Indumathi Rajagopal, Jesús Axayácatl Cuevas Sánchez, Julio Baca del Moral, Diana Ayala Montejo, Teodoro Gómez Hernández, José Luis Romo Lozano


Background. Considering the current importance of recognizing the potential of traditional agroecosystems, including homegardens in the sustainable development of many rural and urban communities, strategists and scientists around the world are showing increasing interest in their study. Objective. Analyze the scientific literature relevant to the scope and constraints of homegardens (HGs), and to identify gaps and research perspectives, especially for indigenous communities in Mexico. Methodology. A total of 335 studies published in the last decades (1986-2020) were collected from different databases using predefined keywords. All publications were organized and stored in the Zotero (2018) program. The trends of all the publications were analyzed using NVivo 12 Plus software. Results. The number of publications increased from the year 2000. About 70% of the publications analyzed were research articles in english. Of the total studies examined 239 (71.35%) were conducted in different parts of the world, of which 30% from Asia and the remaining 96 (28.65%) from Mexico, primarily in tropics.
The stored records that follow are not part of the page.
Calculations on Cu2ZnAlGa (Fmm2) with OFR2 yield a N(E) within ~0.4 eV of EF of 0.263 states/eV per atom.

With DFT-HSE06, we obtain for a neutral Ti-on-S antisite (4-fold site) in a sheet of TiS3 (32-atom cell) a theoretical max. energy gap near EF of 0.782 eV, a theoretical energy gap between occupied and unoccupied states of 0.782 eV, a total spin magnetic moment of the cell of 2 μ_B and a largest local spin magnetic moment μ_spin of 0.734 μ_B.

Calculations on CuSbSe (Pmn21) with DFT-r2SCAN yield a formation enthalpy of -0.1 eV atom⁻¹.

With DFT (LDA), we obtain for a phosphorus atom occupying an oxygen lattice site (P(O)) (3-fold site) in M-type LuTaO4 (C2/c) (site fraction 1/16) a theoretical energy gap between occupied and unoccupied states of 0.217 eV.

With r2SCAN+rVV10, we obtain for a lead atom occupying an aluminum lattice site (Pb(Al)) in CuZn2AlTe4 (I-42m) (site fraction 1/5) a substitutional energy of 1.6 eV.

With optB86b-vdW, we obtain for a neutral silicon-site vacancy (V(Si)) (site 3 of 4) in SnGeSi4 (P-3m1) (36-site supercell) a N(E) within ~0.4 eV of EF of 0.193 states/eV per atom.

Calculations on a nanosheet of Hf5Se6Te4 (Cm) (2-layer) with DFT (LDA) yield a WF of 5.2 eV.

Calculations on a neutral Sb-on-Ga antisite (site 4 of 5) in Ga5P4Sb (Cm) (30-atom cell) with DFT-HSE06 yield a theoretical max. energy gap near EF of 0.808 eV and a theoretical energy gap between occupied and unoccupied states of 0.808 eV.

With DFT-r2SCAN, we obtain for Hg2Zn3SeS2Te2 (Cm) an electron band mass of 0.07 m_0.

With DFT-r2SCAN, we obtain for the (001) surface plane of PtCu3Zn (C2/m) (film 16.5 angstroms in thickness) a mean NN distance of 2.527 angstrom, a slab thickness d between the centres of the outermost atoms of 15.30 angstrom and a minimum atomic pair distance r_min of 2.471 angstrom.

With DFT-HSE06, we obtain for a nanosheet of CoI3 (C2/m) (thickness 1 layer) (remark: doubtful) an electron band mass of 8.21 m_0.

With MACE-MPA-0 (machine-learned potential), we obtain for the (10-10) surface plane of Pd6InBi2 (P-62m) (film 13.0 angstroms in thickness) a surface energy σ of 0.9 J/m^2.

Calculations on a tin atom occupying a gallium lattice site (Sn(Ga)) in WRu2Ga (P4/mmm) (site fraction 1/8) with DFT-r2SCAN yield a N(E) within ~0.4 eV of EF of 0.601 states/eV per atom.

With mBEEF, we obtain for Ag2In2GeO6 (C2/m) an electron band mass of 0.38 m_0.

Calculations on the (100) surface of Cr8N (P42/mnm) (16.5 Å film) with OFR2 yield a WF of 4.7 eV.

Calculations on a neutral aluminum antisite on the chromium site (Al(Cr)) in CrFe2Al (P4/mmm) (32-atom supercell, referenced to the pure elements) with BEEF-vdW (remark: doubtful: it includes the strain energy of another functional's geometry) yield a ΔEf of -1.4 eV.

Calculations on the (010) surface plane of BiSO3F (P21/m) (film 14.2 angstroms in thickness) with DFT-HSE06 yield an EA of 2.8 eV.

Calculations on a slab cut parallel to the (100) plane of VGeSb (slab thickness of about 7 Å, indexed in the ordered cell, V atoms nearest the surface replaced with Ta) with DFT-r2SCAN yield a WF of 4.3 eV.

Calculations on a neutral yttrium antisite on the aluminum site (Y(Al)) in YPd2Al (P63/mmc) (32-site supercell) with LAK yield a N(E) within ~0.4 eV of EF of 0.517 states/eV per atom.

With evGW0@r2SCAN, we obtain for BeCd4S5 (I-4) a theoretical energy gap of 2.8 eV.

Calculations on TiNb3C2N2 (I4/mmm) with DFT-PBEsol yield a N(E) within ~0.4 eV of EF of 0.408 states/eV per atom.

Calculations on the (100) surface of SrZn2GeSi (I4mm) (8.7 Å film) with DFT-r2SCAN yield a mean NN distance of 2.627 angstrom, a slab thickness d between the centres of the outermost atoms of 6.623 angstrom and a minimum atomic pair distance r_min of 2.414 angstrom.

Calculations on the (001) surface plane of Ca2W2N5 (C2/m) (film 5.7 angstroms in thickness) with DFT-r2SCAN yield a surface energy σ of 0.9 J/m^2.

Calculations on W5S7Se3 (Cm) with TM yield a theoretical minimum direct energy gap of 1.780 eV. In the lab, WS1.4Se0.6 (alloy, P63/mmc) shows an optical gap of 1.81 eV (1 layer, micro-photoluminescence peak).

Computed values

La3CuAg [Cmcm] was studied in r2SCAN, where its distance between the nearest lanthanum and copper atoms equals 3.18 Å and its distance between the nearest lanthanum and silver atoms equals 3.20 Å.

Within r2SCAN+rVV10, RbCu2ICl2 [P21/m] is found to have a distance between the nearest copper and chlorine atoms of 2.36 Å, a distance between the nearest copper and iodine atoms of 2.65 Å and a distance between the nearest rubidium and chlorine atoms of 3.24 Å.

EuAl [Pmmn] was studied in r2SCAN, where its shortest Al–Al distance equals 2.70 Å and its distance between the nearest europium and aluminum atoms equals 3.21 Å.

Within r2SCAN, YbCuW2O8 [P2/c] is found to have a distance between the nearest tungsten and oxygen atoms of 1.78 Å, a distance between the nearest copper and oxygen atoms of 2.01 Å and a distance between the nearest ytterbium and oxygen atoms of 2.23 Å.

BaCu2S2 [P-3m1] was studied in r2SCAN, where its distance between the nearest copper and sulfur atoms equals 2.38 Å and its distance between the nearest barium and sulfur atoms equals 3.10 Å.

KNaPb2F6 [P21/c] was studied in r2SCAN, where its distance between the nearest sodium and fluorine atoms equals 2.27 Å, its distance between the nearest lead and fluorine atoms equals 2.38 Å and its distance between the nearest potassium and fluorine atoms equals 2.58 Å.

Within r2SCAN+rVV10, TiV2Te6 [C2/m] is found to have a distance between the nearest vanadium and tellurium atoms of 2.70 Å and a distance between the nearest titanium and tellurium atoms of 2.74 Å.

Within r2SCAN+rVV10, CsNa2LaCl6 [R3] is found to have a distance between the nearest sodium and chlorine atoms of 2.72 Å, a distance between the nearest lanthanum and chlorine atoms of 2.80 Å and a distance between the nearest cesium and chlorine atoms of 3.35 Å.

Within r2SCAN+rVV10, AuAsO2 [C2] is found to have a distance between the nearest arsenic and oxygen atoms of 1.68 Å and a distance between the nearest gold and oxygen atoms of 2.05 Å.

RbKSiSeS2 [C2/m] was studied in r2SCAN+rVV10, where its distance between the nearest silicon and sulfur atoms equals 2.07 Å, its distance between the nearest silicon and selenium atoms equals 2.22 Å, its distance between the nearest potassium and sulfur atoms equals 3.15 Å and its distance between the nearest rubidium and sulfur atoms equals 3.34 Å.

Within r2SCAN, MnRhZn [Cm] is found to have a distance between the nearest manganese and rhodium atoms of 2.60 Å and a distance between the nearest manganese and zinc atoms of 2.63 Å.

CdBiSb [P1] was studied in r2SCAN+rVV10, where its shortest Sb–Sb distance equals 2.86 Å, its distance between the nearest cadmium and antimony atoms equals 2.93 Å and its shortest Bi–Bi distance equals 3.07 Å.

Pd2Cu5Al [Pbam] was studied in r2SCAN, where its distance between the nearest palladium and aluminum atoms equals 2.52 Å and its shortest Cu–Cu distance equals 2.57 Å.

CoNiZn2 [I4/mmm] was studied in r2SCAN, where its distance between the nearest cobalt and zinc atoms equals 2.52 Å and its distance between the nearest nickel and zinc atoms equals 2.52 Å.

Rb2BaTlAs2 [Pmc21] was studied in r2SCAN+rVV10, where its distance between the nearest thallium and arsenic atoms equals 2.82 Å, its distance between the nearest barium and arsenic atoms equals 3.32 Å and its distance between the nearest rubidium and arsenic atoms equals 3.43 Å.

Cu2AgZn [Pmmn] was studied in r2SCAN, where its distance between the nearest copper and zinc atoms equals 2.56 Å and its distance between the nearest silver and zinc atoms equals 2.66 Å.

Within r2SCAN, Sr2MgCu4Zn3 [P-4m2] is found to have a distance between the nearest copper and zinc atoms of 2.47 Å, a distance between the nearest magnesium and copper atoms of 2.63 Å and a distance between the nearest strontium and copper atoms of 3.25 Å.

LiPb2GaCl6 [R3] was studied in r2SCAN+rVV10, where its distance between the nearest lithium and chlorine atoms equals 2.53 Å, its distance between the nearest gallium and chlorine atoms equals 2.82 Å and its distance between the nearest lead and chlorine atoms equals 2.89 Å.

C9H11CdCl2NO6 [P-1] was studied in r2SCAN+rVV10, where its distance between the nearest cadmium and chlorine atoms equals 2.53 Å.

Within r2SCAN, LiSr2CuN2 [P42/mnm] is found to have a distance between the nearest copper and nitrogen atoms of 1.87 Å, a distance between the nearest lithium and nitrogen atoms of 1.95 Å and a distance between the nearest strontium and nitrogen atoms of 2.63 Å.

Within r2SCAN, Sc6Sb2AsSe3 [C2/m] is found to have a distance between the nearest scandium and arsenic atoms of 2.68 Å, a distance between the nearest scandium and selenium atoms of 2.71 Å and a distance between the nearest scandium and antimony atoms of 2.86 Å.

Within r2SCAN, aragonite-type AmBO3 is found to have a distance between the nearest boron and oxygen atoms of 1.36 Å and a distance between the nearest americium and oxygen atoms of 2.40 Å.

Tl2CrUSe4 [P2/m] was studied in r2SCAN+rVV10, where its distance between the nearest chromium and selenium atoms equals 2.64 Å, its distance between the nearest uranium and selenium atoms equals 2.83 Å and its distance between the nearest thallium and selenium atoms equals 3.23 Å.

FrAgThTe3 [Cmcm] was studied in r2SCAN+rVV10, where its distance between the nearest silver and tellurium atoms equals 2.80 Å, its distance between the nearest thorium and tellurium atoms equals 3.13 Å and its distance between the nearest francium and tellurium atoms equals 3.86 Å.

Most of these studies focused on ecological (62.98%), economic (20.29%), cultural (13.43%), social (7.46%) and multifunctional features (12.23%) of HGs. The same pattern was identified in the case of Mexico, with studies of 10.74%, 5.07%, 5.67%, 0.597%, and 3.58% focused on ecological, economic, cultural, social and the multifunctionality features of HGs respectively. Implications. The analysis of the scope and limitations of HGs contributes to identifying the need to carry out transdisciplinary research that reflects their whole dynamics as agroecosystems, in which, in addition to the ecological environment, there are various cultural aspects considered important in the indigenous communities of Mexico. Conclusions. The publications emphasized the importance of homegardens to provide multiple ecosystem functions and services to enhance human well-being. However, future research should reevaluate HGs based on a holistic multi-functional agriculture approach to promote them as one of the strategies conducive to improve family well-being. Also, it is suggested to evaluate the degree of sustainability of HGs based on its resilience and adaptation capacity to confront current challenges.


agroforestry systems; biocultural heritage; livelihood strategy; multifunctional agriculture; traditional agroecosystems.